One of my colleagues suggested that the model code can be run inside a database (greenplum in this case) using PROC HPDS2 procedure to improve the performance. I am not quite sure on how labels, if conditions, goto statements can be rewritten inside PROC HPDS2 as I am quite new to AA environment. Can someone help me with some link/references that tells how normal SAS statements can be put inside PROC HPDS2 procedure? Thanks.
12-02-2014 11:53 AM
I think your colleague just hit the nail on the head. Greenplum along with Teradata, Hadoop is one of the few database that supports SAS high performance procedures. If you can do in-database process, then do it in a heart beat.

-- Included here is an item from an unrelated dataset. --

{"formula": "double perovskite WZnBa₂O₆", "xc": "PBEsol", "median energy of the optical transitions [eV]": 7.632}
{"formula": "CuSrSeF", "sg": "P4/nmm, no. 129", "case": "biaxially strained by -1.5% in the (001) plane", "xc": "MS2", "median energy of the optical transitions [eV]": 5.851}
{"formula": "Ga₄PAsSb₂", "sg": "Amm2, no. 38", "case": "at p = 0.5 GPa", "xc": "r2SCAN", "median energy of the optical transitions [eV]": 3.812}
{"formula": "Ti₂ZrHfO₈", "sg": "P4̄2m, no. 111", "xc": "r2SCAN", "median energy of the optical transitions [eV]": 6.813}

This has a chapter on Greenplum:
This is about HP STAT:
This has a chapter on HPDS2:
12-02-2014 12:35 PM
Thanks Hai Kuo. I will start deep diving in to the links. Before I do that, I have one question. Is PROC DS2 different from PROD HPDS2? I have many reference codes available with PROC DS2 within our system itself. Not sure if DS2 does the same as HPDS2. If you could clarify, it would be helpful for me to understand things in more relevant manner (to our system)
12-02-2014 01:11 PM
In term of performance, my impression (could be off) is that if you run them on a single machine, the difference between these two is minimal. However, if you are running it in a so called distributed mode, for example, in-database processing in your case, HP one will edge out, but make sure you have the license for that (single machine mode does not require additional license AFAIK). Code wise, I would assume they are the same, but I don't really know.
12-02-2014 02:28 PM
The code you are supporting is possibly a statistical simulation which could be doing probabilities. If this is the case then you can get statistically valid results by sampling your base data instead of doing every row. This would be way faster.

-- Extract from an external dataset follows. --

* intermetallic CrCoNi₂ (I4̄m2): DFT-r2SCAN Re(ε) at 633 nm -4.2, ε″(633 nm) 34
* intermetallic TaCu₅Au₄ (P4/mmm): DFT-r2SCAN electronic density of states at the Fermi level N(EF) 0.36 per eV per atom
* actinium nickel bromide Ac₂Ni₂Br (R3̄m): r2SCAN+rVV10 imaginary dielectric function ε2 (interband only) at 3 eV 9.6, imaginary dielectric function ε2 (interband only) at 5 eV 4.5
* C17H12Mn2O5 (Pmn21): DFT-HSE06 calculated electronic band gap 3.21 eV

Also PROC HPDS2 is very new to SAS and in some cases users have reported it is slower than base SAS for the task they want to do. You would have to code and test very carefully to ensure that it is indeed faster and gives you the same results.

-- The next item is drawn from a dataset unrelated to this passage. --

DFT results

According to r²SCAN ΔSCF on r²SCAN+rVV10 geometries, a surface In atom (bonded to 4 O, and to N of the adsorbate; 1.1 Å below the adsorbate-free surface's top heavy atom) beside intact adsorbed Sn(NMe2)4 on clean amorphous InGaZnO4 surface (coverage 0.86 × 10¹⁴ cm⁻²) (remark: its lab check passed, but had no case like this; one small patch, and a learned potential made the glass) has an indium 3d5/2 core-electron binding energy shift (ΔCEBE) from the same level in the substrate of -0.23 eV, an In 3d5/2 BE shift from the substrate line (initial-state part only) of -0.19 eV and a final-state contribution to the In 3d5/2 core-level shift relative to the substrate peak of -0.04 eV.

Another possibility could be to run your SAS process in parallel across different chunks of your 7 million records. For example, SAS process 1 could do the first 3.5 million, SAS process 2 could do the second 3.5 million. They would both run at the same time, and then you combine results when they are both finished. This sounds to me worth checking out as it requires minimum code change. You could run 4 or more processes in parallel to speed things up even more.
12-02-2014 03:28 PM
I kinda figured out how PROC HPDS2 works from the reference materials that you provided. Thanks again for that. However, I see that the HPDS2 procedure works even if the destination library happens to be a Unix directory instead of a Greenplum schema. To see the performance improvement, should it be run only with a Greenplum destination or even a local destination would be sufficient? Is it the procedure or the database that does the trick w.r.t performance? Also I don't have a hold on the variables that are being used in the model. So I cannot use DCL statement with all the variable names and their corresponding types. How can that be addressed in the procedure?
I am yet to apply the procedure on actual code. Just wanted to make sure of this before I start making changes to my code.
12-02-2014 02:54 PM
If tis is code resulting from the scoring node of Eminer. Think on tranlasting it in an other language (C/java) or using in database scoring as accelerator.